The 1948 film State of the Union, where Spencer Tracy plays an airline tycoon who tries to become president, doesn’t actually include a State of the Union address. The American President, a 1995 movie about the president falling in love with a woman written by West Wing creator Aaron Sorkin, features the lead up to the State of the Union, climaxes with a big speech in the press briefing room and ends with the president’s triumphant entry into Congress before the address but skips the speech itself.

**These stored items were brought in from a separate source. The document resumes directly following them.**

Surrogate-model predictions for possibly hypothetical materials.

Crystal  Space group  System  Theory  Result
Ba2Mg4GeSi3  P-4m2  (110) surface  ML-RPBE  adsorption energy of N by RPBE -0.41 eV
tetragonal Pd2Co3(001) surface  P4/nmm, no. 129  -  ML-DFT-r2SCAN  surface energy 1.55 J/m2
{"formula": "NbC on GaN(10-10)", "xc": "ML-r2SCAN", "specific interfacial energy [J m⁻²]": 1.39}
{"formula": "HfN/Cd2SeTe(001)", "xc": "ML-r2SCAN", "specific interfacial energy [J m⁻²]": 0.67}
{"formula": "NbRh/InGaAs2(001)", "xc": "ML-r2SCAN", "specific interfacial energy [J m⁻²]": 0.57}
{"formula": "La3Se4/GaN(0001)", "xc": "ML-r2SCAN", "specific interfacial energy [J m⁻²]": 1.52}
{"formula": "ZrSi/GaN(000-1)", "xc": "ML-r2SCAN", "specific interfacial energy [J m⁻²]": 0.62}
{"formula": "Hf5Si3/GaSb(001)", "xc": "ML-r2SCAN", "specific interfacial energy [J m⁻²]": 0.70}
{"formula": "RhO2/InGaP2(110)", "xc": "ML-r2SCAN", "specific interfacial energy [J m⁻²]": -3.73}
{"formula": "VB2/InAs(001)", "xc": "ML-r2SCAN", "specific interfacial energy [J m⁻²]": 1.80}
{"formula": "MgIn on Si(110), with segregated Ga", "xc": "ML-r2SCAN", "specific interfacial energy [J m⁻²]": 0.63}
{"formula": "TiNi2Ga/ZnS(001)", "xc": "ML-r2SCAN", "specific interfacial energy [J m⁻²]": 0.38}
{"formula": "Fe5Si3/Si(001)", "xc": "ML-r2SCAN", "specific interfacial energy [J m⁻²]": 1.96}
{"formula": "LuSi on ZnO(000-1)", "xc": "ML-r2SCAN", "specific interfacial energy [J m⁻²]": -5.40}
{"formula": "Mo2C/β-Ga2O3(100)", "xc": "ML-r2SCAN", "specific interfacial energy [J m⁻²]": 2.13}
{"formula": "TiC/β-Ga2O3(001)", "xc": "ML-r2SCAN", "specific interfacial energy [J m⁻²]": -1.08}
{"formula": "Ga on BP(001)", "xc": "ML-r2SCAN", "specific interfacial energy [J m⁻²]": 0.91}
{"formula": "Hf5Ga3/CdSe(0001)", "xc": "ML-r2SCAN", "specific interfacial energy [J m⁻²]": -0.48}
{"formula": "ZrSi2/AlGaN2(10-10)", "xc": "ML-r2SCAN", "specific interfacial energy [J m⁻²]": 0.87}
{"formula": "NiGe/diamond(110)", "xc": "ML-r2SCAN", "specific interfacial energy [J m⁻²]": 4.02}
{"formula": "CrB/Si(001), with segregated Ge", "xc": "ML-r2SCAN", "specific interfacial energy [J m⁻²]": 1.80}
{"formula": "BaSi on InAs(001)", "xc": "ML-r2SCAN", "specific interfacial energy [J m⁻²]": -0.82}
{"formula": "Rh2Si/AlGaAs2(110)", "xc": "ML-r2SCAN", "specific interfacial energy [J m⁻²]": 0.85}
{"formula": "TiSb2/AlSb(001)", "xc": "ML-r2SCAN", "specific interfacial energy [J m⁻²]": 0.98}
{"formula": "YRh2/CdSe(000-1)", "xc": "ML-r2SCAN", "specific interfacial energy [J m⁻²]": -0.28}
{"formula": "PdCu3 on InGaAs2(110)", "xc": "ML-r2SCAN", "specific interfacial energy [J m⁻²]": 0.65}
{"formula": "NbSn2/GaN(0001)", "xc": "ML-r2SCAN", "specific interfacial energy [J m⁻²]": 1.39}
{"formula": "Ti2Pd3/ZnS(001)", "xc": "ML-r2SCAN", "specific interfacial energy [J m⁻²]": 0.28}
{"formula": "Ni2Ge/AlN(000-1)", "xc": "ML-r2SCAN", "specific interfacial energy [J m⁻²]": 2.18}
{"formula": "CrSi on Si(111), with segregated Ga", "xc": "ML-r2SCAN", "specific interfacial energy [J m⁻²]": 1.28}
{"formula": "Hf2Pd/α-Ga2O3(11-20)", "xc": "ML-r2SCAN", "specific interfacial energy [J m⁻²]": -4.59}
{"formula": "LaIr2 on GaSb(110)", "xc": "ML-r2SCAN", "specific interfacial energy [J m⁻²]": 0.16}
{"formula": "AuGa/AlSb(110)", "xc": "ML-r2SCAN", "specific interfacial energy [J m⁻²]": 0.49}
{"formula": "TiAl3/6H-SiC(000-1)", "xc": "ML-r2SCAN", "specific interfacial energy [J m⁻²]": 1.62}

Task: estimate the ML-r2SCAN result for V4Tc2S17(0001) [P321, no. 150].
Answer: ionization energy 5.71 eV

Task: estimate the ML-r²SCAN+U result for PbCuAsO4(011) [P-1, no. 2].
Answer: ionization energy 5.25 eV

Q: What does ML-r²SCAN+rVV10 give for CsSb2Br7(001) [P-1, no. 2]?
A: The ionization energy is 6.74 eV.

Q: What does ML-PBEsol give for YTh6N9(0001) [R-3, no. 148]?
A: The ionization energy is 3.74 eV.

Task: estimate the ML-r²SCAN+rVV10 result for the (012) surface of Ag2HgAt4 [P2/m].
Answer: ionization energy 5.57 eV

Task: estimate the ML-r²SCAN+rVV10 result for the (100) surface of Si2OSeF4 [Cmcm].
Answer: ionization energy 7.32 eV

Task: estimate the ML-r2SCAN result for Sc12Bi3PO28(30-1) [C2/m, no. 12].
Answer: ionization energy 6.24 eV

Q: What does ML-r²SCAN+U give for FeTiVO6(110) [P42nm, no. 102]?
A: The ionization energy is 7.37 eV.

Task: estimate the ML-r2SCAN result for SiB2S(100) [I-42d, no. 122].
Answer: ionization energy 5.06 eV

Task: estimate the ML-r2SCAN result for Zn4MnS5(11-20) [P3m1, no. 156].
Answer: ionization energy 6.02 eV

Q: What does ML-r²SCAN+rVV10 give for the (001) surface of CsCaAs [P4/nmm]?
A: The ionization energy is 2.02 eV.

Q: What does ML-r2SCAN give for LiAlAs2(100) [Pca21, no. 29]?
A: The ionization energy is 4.52 eV.

Task: estimate the ML-r2SCAN result for potassium metagallate(001) [P41212, no. 92].
Answer: ionization energy 4.41 eV

Task: estimate the ML-r²SCAN+rVV10 result for SrLa2Te4(111) [I-42d, no. 122].
Answer: ionization energy 4.81 eV

Q: What does ML-r²SCAN+rVV10 give for NaSrPS4(101) [P21/m, no. 11]?
A: The ionization energy is 5.33 eV.

Q: What does ML-r2SCAN give for aluminium telluride(121) [Pmmn, no. 59]?
A: The ionization energy is 5.55 eV.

Estimates, from a fitted model

ML-estimated linear coefficient of thermal expansion [×10⁻⁶ K⁻¹]
BI7Sr2: 30.5
Ca2P2Se7: 14.9
K0.8Tl0.2F: 32.6
sodium lithium cobalt oxide (Na0.92Li0.08CoO2) (P4/nmm): 11.5
Zr0.79Dy0.21Sn3 intermetallic: 14.4
K0.1Na0.9F: 33.2
Sc2CoSi: 10.9
Li0.08Zr0.92H2: 10.2
cerium lanthanum oxide (Ce0.54La0.46O1.915): 11.0
Na0.98Li0.02In intermetallic: 36.0
Sr0.98Ba0.02Al2Si2O8: 6.1
nickel magnesium oxide (Ni0.1Mg0.9O): 11.6
K4S4Sn: 28.0
Ge2B2O7: 8.0
Ti3Si0.9Ge0.1C2: 9.0
rhenium vanadium boride (Re4.2V0.8B3): 6.2
Fe0.5Rh1.5 intermetallic: 9.6
Si0.95Pt0.05Cl4: 30.0
Lu2B8O15: 6.2
zirconium gallium oxide (Zr0.83Ga0.17O2) (P42/nmc): 8.8
magnesium chromium lanthanum oxide (Mg0.04Cr0.96LaO3) (Pnma): 9.0
TmAl13 intermetallic: 17.6
BrCaCl: 23.2
CCl2La2: 15.3
BiO6RhTe: 6.3
O5TeZr: 4.8
cesium nitride (Cs3N): 35.6
CeRhGa5 intermetallic: 14.0
titanium carbide (Ti3C): 7.8
Zr0.794Al1.0512Si0.1168W0.038 (P4/mmm): 10.7
ILiO2: 28.5
Nb0.92P0.92Sb0.08: 7.3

Properties predicted by machine learning for real and hypothetical materials:

ML-DFT-r2SCAN run on BaNiSi2 in Cmcm finished: electron-phonon resistivity at 300 K = 38.1 μΩ cm
ML-DFT-PBEsol run on HfSi3Zr2 in R-3m finished: electron-phonon resistivity at 300 K = 20.0 μΩ cm
ML-PBEsol + spin-orbit coupling run on CrMo3 in P2/m finished: electron-phonon resistivity at 300 K = 10.2 μΩ cm
ML-DFT-r2SCAN run on Ti2Hg2N in P-3m1 finished: electron-phonon resistivity at 300 K = 19.6 μΩ cm
ML-DFT-r2SCAN run on Ho3Ni2P4 in C2/m finished: electron-phonon resistivity at 300 K = 41.8 μΩ cm
ML-DFT-PBEsol run on La3PdSc in C2/m finished: electron-phonon resistivity at 300 K = 167 μΩ cm
ML-DFT-PBEsol run on LaTa4Ti4Zn10Pd in P4mm finished: electron-phonon resistivity at 300 K = 38.9 μΩ cm
ML-DFT-r2SCAN run on MgPdAuSn in F-43m finished: electron-phonon resistivity at 300 K = 14.6 μΩ cm
ML-PBEsol + spin-orbit coupling run on Sc9Ga4Sb2Se3 in C2 finished: electron-phonon resistivity at 300 K = 78 μΩ cm
ML-DFT-r2SCAN run on Mn3Zn11 in Immm finished: electron-phonon resistivity at 300 K = 34.4 μΩ cm
ML-DFT-PBEsol run on Ti7CrFe9P4 in P3m1 finished: electron-phonon resistivity at 300 K = 82 μΩ cm
ML-DFT-r2SCAN run on AlCuZr4 in I422 finished: electron-phonon resistivity at 300 K = 105 μΩ cm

Even the presidential movies we think might have a State of the Union have presidents addressing joint sessions of Congress. The 1993 comedy Dave, where Kevin Kline plays a presidential doppelganger who steps in when the real president has a stroke, uses such a speech. So does The Contender, the 2000 drama where Joan Allen plays a woman trying to get appointed vice-president. It ends with President Jeff Bridges telling Congress how sexist they are. And let’s not forget Morgan Freeman addressing the whole country at the end of Deep Impact. It would be an address before Congress if the US Capitol hadn’t been blown to bits by a comet hitting Earth. He’s standing in front of it, so isn’t that, technically, a speech before Congress?
Part of the reason we don’t see more States of the Union in movies is because so many presidential films have to do with running for the office, like Primary Colors, Swing Vote, Head of State, Ides of March or Man of the Year. It’s easy to put a race into a three-act structure and make it dramatic over two hours. It’s the struggle that’s dynamic, it’s the governing that’s boring. Ending with a candidate winning (or losing) is the political movie equivalent of ending a fairy tale with “and they lived happily ever after”. No one wants to hear about Cinderella and Prince Charming discussing the royal deficit.

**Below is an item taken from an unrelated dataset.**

Predictions of a model fitted to DFT for materials that may not exist

We ran ML-r2SCAN meta-GGA on cubic Hf2TcGa (Fm-3m) and found that its K0 is 165 GPa. When monoclinic Gd3Si2Se8Cl (C2/c) is calculated with ML-r2SCAN meta-GGA, the effective mass of holes is 1.61 mₑ. We ran ML-r2SCAN+rVV10 on glassy (Al2O3)0.224(SiO2)0.408(TiO2)0.276(B2O3)0.092 (remark: a learned potential made the glass) and found that its mass density (ρ) is 2.73 g/cc. When the (100) facet of monoclinic Cu2CdThN2S2 (C2) is calculated with ML-r2SCAN+rVV10, the specific surface energy is 0.80 J/m2. We ran ML-r2SCAN meta-GGA on the Ta3Mg/a-Al2O3 interface (remark: a learned potential made the glass) and found that its work of adhesion Wad for rigid separation is 2.03 J/m2. When the GaSe monolayer/Ru(10-10) interface is calculated with ML-r2SCAN+rVV10 with HSE06 band edges (remark: this method failed a lab check), the Schottky barrier Φn is 0.97 eV. We ran ML-HSE06 hybrid DFT on amorphous Al50Si38La12 oxynitride with 6% N (remark: a learned potential made the glass) and found that its estimated Eg including tail states is 4.91 eV. We ran ML-r2SCAN+rVV10 on amorphous Si81Mn19 oxynitride with 36% N (remark: a learned potential made the glass) and found that its mass density (ρ) is 3.03 g/cc. We ran ML-r2SCAN meta-GGA on the (10-11) surface of Zr4SiC3 (P63/mmc) and found that its WF is 3.50 eV. When the (10-1) surface of Ti6C5N (C2/m) is calculated with ML-r2SCAN meta-GGA, the WF is 4.07 eV. When SrZr0.25Sn0.75O3/Ba0.5Pb0.5TiO3 on BiScO3(001) is calculated with an ML model of a dielectric-dependent hybrid+SOC (remark: this method failed a lab check), the CBM of Ba0.5Pb0.5TiO3 relative to SrZr0.25Sn0.75O3 is -1.46 eV. When the (10-1) facet of monoclinic BiO(NO3) (P2_1/c) is calculated with ML-r2SCAN+rVV10, the E_vac − E_VBM is 7.59 eV. When amorphous Ti0.7Hf0.3O2 on InGaAs2 is calculated with ML-r2SCAN with hybrid band edges (remark: a learned potential made the glass; this method failed a lab check), the conduction band offset (CBO, Ti0.7Hf0.3O2 relative to InGaAs2) is 1.66 eV. We ran ML-r2SCAN meta-GGA on CdP2 (P21/c) (at 300 K) and found that its kL (no isotope scattering) is 7.4 W m⁻¹ K⁻¹. We ran ML-HSE06 on a learned potential's paths on vacancy-mediated Ca self-diffusion in triclinic CaZrGeO5 (P-1) (ion charge: 2, path: the easiest) and found that its Em is 2.15 eV. When glassy (La2O3)0.538(TiO2)0.462 is calculated with ML-r2SCAN with HSE06's shift (remark: a learned potential made the glass; this method failed a lab check), the estimated Tauc gap is 4.69 eV.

That’s why television is usually about presidents that actually govern, so you might expect to see more States of the Union. But not really. The West Wing, the definitive TV show about the presidency, features five episodes about the State of the Union (according to the show’s wiki) but they all concern the days proceeding or immediately following the big address. Commander in Chief, the 2005 ABC show about Geena Davis as the first female president, features an episode about the State of the Union, but we see the president researching past footage of the speech but never delivering one of her own. Scandal recently showed Fitz giving a State of the Union address, but the real drama was his wife Mellie, who recently lost a child, holding it together through the speech but then collapsing in tears in the hall outside. Oh, Mellie. Always a mess.

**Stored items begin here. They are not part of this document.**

ML estimates for materials that may not exist.

* SiPt5 (C2/m): ML-r2SCAN meta-GGA solar-weighted absorptance of an optically thick sample 32.8 %
* LiCa2TaN3F (Pbca): ML-r2SCAN shifted to the HSE06 gap 589 nm absorption coefficient due to k-conserving transitions 0.0 per μm
* Mg3Co20Ge19 (Pmm2): ML-r2SCAN meta-GGA second-order elastic constant C44 84.2 GPa
* Au(001) on Al-ended V2AlC(0001) (211 MAX structure): ML-r2SCAN+rVV10 (remark: this method failed a lab check) W_ad (capped at 2γ_metal) 2.82 J m-2
* KNa4AsSe8 (Pca21): ML-HSE06 hybrid DFT estimated band gap including spin-orbit coupling 1.85 eV
* Ca3La6Al6Cu4Ag2 (Immm): ML-r2SCAN meta-GGA reflectance at a wavelength of 650 nm 59.7 %
* HgGa4P4Se (R3m), missing Ga atom (VGa): ML-HSE06 hybrid DFT (remark: further charges may be stable) (0/1-) level's depth below the conduction band minimum 1.28 eV
* Ti6Pb3O2Zn (C2/m): ML-r2SCAN meta-GGA plasma frequency along the direction where it is lowest 1.62 eV
* EuCaCdSb2 (Cmc21): ML-r2SCAN+rVV10 and r2SCAN second-order elastic constant C13 25 GPa
* CdGeO3 (Pnma), missing O atom (VO): ML-r2SCAN, against HSE06's band edges ionisation energy of the defect's deepest level with respect to the closer band edge 0.53 eV
* MgAl2HfN4(010) (Pc), from the bulk band edges: ML-r2SCAN meta-GGA electron affinity (EA) 1.11 eV
* Sr2HfH8 (Immm), at a temperature of 300 K: ML-r2SCAN meta-GGA polycrystalline lattice thermal conductivity (100 nm grain size) 5.1 W/mK
* Sn(AsO4)Cl (C2/c): ML-r2SCAN meta-GGA modulus of elasticity 71 GPa
* Al2MoO6 (P-31m): ML-r2SCAN meta-GGA E_b (electron polaron) 276 meV
* ordered Hf1.5Zr0.5Co (R-3m): ML-r2SCAN meta-GGA μ_0M_s 0.011 T
* ordered Cr2SbTe0.5S0.5 (P2/m): ML-r2SCAN meta-GGA Ranganathan–Ostoja-Starzewski anisotropy index 0.72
Predictions of a model fitted to DFT for real and hypothetical materials (not calculations)

Within ML-r2SCAN meta-GGA, the neutral point defect V(Se) in orthorhombic ordered MgSe0.8Te0.2 (space group Immm, No. 71) (Se-rich conditions) is found to have a defect formation energy of 4.19 eV.
The neutral point defect V(Ga) in orthorhombic GaGdO3 (space group Pnma, No. 62) (Ga-rich conditions) was studied in ML-r2SCAN meta-GGA, where its defect formation energy equals 9.34 eV.
A neutral Te vacancy in Sr5Th4In4Te4S17 (space group Imm2) (Te-rich) was studied in ML-r²SCAN+rVV10, where its defect formation energy equals 0.34 eV.
Within ML-r²SCAN+U, the neutral point defect V(O) in hexagonal AlBiO6Te (space group P-6c2, No. 188) (O-rich conditions) is found to have a defect formation energy of 2.92 eV.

Neural-network predictions for known or invented materials:

MgBeTe2 in Pna21, Tl on Be's site; an ML model of the study of a defect (r²SCAN, against HSE06's band edges, with one trapped carrier's self-interaction removed) (remark: further charges may be stable); defect's formation energy in mid-gap, under the growth that favours it: 1.06 eV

| formula | symmetry | functional | result |
|---|---|---|---|
| Sb12NbO20 | Pmm2, No. 25 | ML-r²SCAN | direction-averaged coefficient of linear thermal expansion (CLTE) at room temperature 11.8 ppm/°C |
| Sc3Zn4Ge2 | P-62m | ML-r2SCAN, quasi-harmonic to first order | mean linear thermal expansion coefficient at room temperature from r2SCAN 14.1 ppm/°C |
| Nb3S | Pm-3n, No. 223 | ML-r²SCAN | direction-averaged coefficient of linear thermal expansion (CLTE) at room temperature 7.6 ppm/°C |
| Co4Nb9Si | I4/mcm, No. 140 | ML-r2SCAN, quasi-harmonic to first order | mean linear thermal expansion coefficient at room temperature from r2SCAN 7.1 ppm/°C |
| Th2Cs2I7Cl | P31, No. 144 | ML-r2SCAN, quasi-harmonic to first order | mean linear thermal expansion coefficient at room temperature from r2SCAN 24.1 ppm/°C |
| Au2Al5C3 | R-3m, No. 166 | ML-r2SCAN, quasi-harmonic to first order | mean linear thermal expansion coefficient at room temperature from r2SCAN 8.3 ppm/°C |
| Cr2ZnGe | P21/m | ML-r2SCAN, quasi-harmonic to first order | mean linear thermal expansion coefficient at room temperature from r2SCAN 17.5 ppm/°C |
| AgCu2PBr4 | Pca21, No. 29 | ML-r²SCAN | direction-averaged coefficient of linear thermal expansion (CLTE) at room temperature 24.5 ppm/°C |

Why is this one of the few sacred cows in Hollywood? Possibly because it’s nearly impossibly to film in the Capitol and trying to replicate the set would be expensive. Even if a team of set designers tried, could they pull it off? xXx: State of the Union, an action movie starring Ice Cube, features a scene where president Willem Defoe is abducted during the State of the Union and the legislative chamber where he is speaking looks laughably bad.
Maybe the reason we don’t see the commander-in-chief addressing the electorate is that it’s such an indelible experience, one that many of us have watched every year, that it’s almost impossible to replicate. We’ve seen so many real presidents do it so many times that if even the slightest thing is off, it will read as faulty or somehow profane. There is still something about the president walking into that hallowed chamber that is awe-inspiring. That’s as prestigious and patriotic a thing as we witness on a regular basis. Sure, movie stars can captivate us as well, but this is the actual president of the United States, the man with his finger on the trigger. That’s very hard to replicate and have it retain the same impact.
There will never be a shortage of political thrillers or shows about the internal workings of Washington (there are currently three shows on network television that feature a president as a regular character), but the State of the Union, our annual moment to look at the working and future of our government, continues to be mostly off limits. Either it’s a lot more sacred than we think it is – or a whole lot less dramatic than we make it out to be.